The Boss reads a document and tells Dilbert, Wally and Alice, "The company announced that we will 'abandon our strategy of making good products . . .'" The Boss continues, "From now on we'll 'pursue a desperate strategy of mergers, business spin-offs, fruitless partnerships and random reorganizations.'" The Boss reads, "And we'll accelerate our program of paying the good employees to leave." Dilbert asks Wally, "Stock price?" Wally looks at his monitor and replies, "Up three points."
Caption: Dogbert the C.E.O. Dogbert sits at head of table surrounded by workers. Dogbert says, "I've decided to manipulate our stock price for personal gain." Dogbert continues, "I'll spin off a few divisions, buy back some of our stock and announce massive budget cuts." Worker asks Dogbert, "Um...do you even know what products we make?" Dogbert replies, "How would that be relevant?"
Dogbert: Thanks to my P.R. campaign, your stock price is grossly over-inflated." "Now you can use your stock to buy companies that actually make money." "After you manage those companies into the toilet, give me a jingle."
Dilbert sits at his desk. Dogbert asks, "Am I wrong or did you tell me you invested all of your money in stock options for a company called Zymed?" Dogbert continues, "The radio says the stock price tripled on takeover rumors. You just made about ten million dollars." Dogbert continues, "But they say money can't buy happiness." Dilbert replies, "Apparently 'they' are idiots."
Dogbert sits at his desk reading the newspaper. Dogbert says, "What?? The presidents of other companies make way more money than I do!!" Dogbert continues, "I'd better make some short-sighted cuts. That should raise our stock price and make my stock options worth millions." The Boss says to Dilbert, Wally and Alice, ". . . All business trips are one-way from now on . . . And you're all required to take a trip this afternoon."

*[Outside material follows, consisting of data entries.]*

Computed values

AsGa2InP2 (space group I-4m2), +3.6% biaxial strain in the (001) plane by GFN1-xTB (tight binding) -> energy relative to the unstrained structure 16.01 meV atom⁻¹, mean in-plane stress (negative in compression) 2.896 GPa
In4AlP4As (space group Imm2) by hybrid DFT (HSE06) -> longest Al bond length in the first coordination shell 2.473 Å
L10 PtZn (space group P4/mmm) by DFT (PBEsol) -> ΔHf -0.57 eV atom⁻¹
Bi2BrLaO4 (space group P4/mmm), +0.8% uniaxial strain along [100] by r²SCAN+D3(BJ)-ATM (remark: without LO-TO splitting) -> ω_max(Γ) 513 1/cm
CuRu (space group Pmma) by AM05 (remark: doubtful: it includes the strain energy of another functional's geometry) -> ΔHf 0.30 eV atom⁻¹
D022 Pd3Ta, +1.5% biaxial strain in the (001) plane by revTPSS -> DOS within ~0.2 eV of EF 0.366 states/eV per atom, average electron speed at the Fermi level 5.234 10⁵ m/s, energy relative to the unstrained structure 6.910 meV atom⁻¹, mean in-plane stress (negative in compression) 4.762 GPa
BeSe6Zn5 (space group P3m1) by DFT (r2SCAN) -> electron effective mass m* 0.15 mₑ
Mo7Ti (space group P4/mmm) by DFT (r2SCAN) -> crystal density 9.573 g/cm³, average distance from each atom to its closest neighbor 2.724 Å, lattice parameter a 4.450 Å, unit-cell parameter c 6.303 Å, average of the 8 shortest interatomic distances from the Ti site 2.732 Å
Ba2HN2 (space group C2/c), +1% biaxial strain in the (001) plane by hybrid DFT (HSE06) -> mean atomic volume 21.1 Å^3/atom
Ag2CaS2 (space group P-3m1) by SCAN -> calculated bandgap 1.19 eV
BPdTi (space group P-3m1) by MACE-MPA-0 (machine-learned potential) -> ΔHf -0.68 eV atom⁻¹
AlO6PbSnTi (space group Pm) by DFT-LDA -> calculated bandgap 0.00 eV
MgP2Rb4 (space group R-3m) by hybrid DFT (HSE06) -> electron effective mass m* 0.25 mₑ
LiRbNa2S2 (space group P4mm) by WC -> mean atomic volume 24.7 Å^3/atom
CuTaTi (space group P4/nmm) by PET-OMat-S (machine-learned potential) -> mean atomic volume 15.7 Å^3/atom
S2Se5TeZr4 (space group P1) by r²SCAN+D3(BJ) -> calculated bandgap 0.40 eV
InS (space group Pnnm), +1.6% biaxial strain in the (001) plane by PBEsol on HSE06 bands + spin-orbit coupling -> electron mobility (directional average, 300 K) 65.71 cm² V⁻¹ s⁻¹, μn (∥ strain plane, avg., 300 K) 65.16 cm² V⁻¹ s⁻¹, mobility of electrons along the normal to the strained plane at room temperature 66.80 cm² V⁻¹ s⁻¹, hole mobility at room temperature averaged over x, y and z 52.79 cm² V⁻¹ s⁻¹, hole mobility at room temperature averaged over directions in the strained plane 55.02 cm² V⁻¹ s⁻¹, component of the hole mobility tensor normal to the strained plane at room temperature 48.33 cm² V⁻¹ s⁻¹ [lab value: unstrained InS (Pnnm): electron mobility 50 cm²/(V s) (single crystal, 295 K, Hall mobility, Hall effect)]
2H beta-CCuNS by optPBE-vdW -> mean atomic volume 17.7 Å^3/atom [lab value: CCuNS (Pbca): volume 16.53 Å³/atom (diffraction)]
Al2AsGa3Sb4 (space group R3m), -1.6% uniaxial strain along [0001] by rev-vdW-DF2 -> DOS within ~0.2 eV of EF 0.048 states/eV per atom
AsBaBiCaO6 (space group R3), on the lattice of BaCaBiSbO6 by DFT (r2SCAN) -> calculated lowest direct band-gap energy E_dir 2.536 eV
Ge2SSe3 (space group Pm), on the lattice of Hf2SSe3 by HSE06+D3(BJ) -> calculated lowest direct band-gap energy E_dir 1.001 eV
InNi2Si2 (space group I4/mmm) by HISS -> DOS within ~0.2 eV of EF 0.317 states/eV per atom
Br3Cs2F6Rb (space group C2/m) by r²SCANh -> mean atomic volume 29.6 Å^3/atom
BaSr2Al3Sn3H3 (space group R3) by DFT (r2SCAN) -> electron effective mass m* 0.30 mₑ
AuCuSn (space group I4/mmm), +4.5% uniaxial strain along [110] by hybrid DFT (HSE06) -> mean atomic volume 18.6 Å^3/atom
AuLuSTe (space group R-3m) by rVV10 -> ΔHf -1.00 eV atom⁻¹
AlRh2W (space group P4/mmm) by PET-OMAD-S (machine-learned potential) -> minimum optical phonon frequency ω_min at the Γ point (imaginary modes negative) 131.1 1/cm
MoTa2W3 (space group P2/m) by PBEsol+DMFT -> calculated bandgap 0.00 eV
CrNbC2 (space group Pmm2) by optB86b-vdW -> calculated bandgap 0.00 eV
NbO12Y6 (space group R-3) by rMS-RPBEl (remark: doubtful: it includes the strain energy of another functional's geometry) -> ΔHf -3.22 eV atom⁻¹
BIn4Sb5 (space group Imm2), +1% biaxial strain in the (001) plane, other dimensions held by rMS-RPBEl -> DOS within ~0.2 eV of EF 0.044 states/eV per atom
PtS4Se2Sn2 (space group C2/m) by PET-OMat-S+D3(BJ) (machine-learned potential) -> incompressibility 43 GPa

Dogbert sits at a conference table with the Boss and three other managers. Dogbert says, "Your stock was $30 per share when I offered to buy the company, but thanks to some timely leaks to the media your value has plunged." Dogbert continues, "However, if you sell right now I'll pay the full $30 for your stock." The Boss says, "I recommend we do it." A manager hands the signed contract back to Dogbert and says, "Done. $30 per share is more than fair." Dogbert replies, "Yeah, 'per share' would have been fair. Anybody want a copy?" The Boss looks shocked.
Salesman: I'll start our negotiation by setting the anchor price at... Dilbert: Five dollars. Salesman: Um, I was going to say $27,500, but you beat me to the anchor, and now I can't help thinking the fair price is closer to $5. How does an engineer know more about the intricacies of my job than I do? Dilbert: I had five minutes and a browser.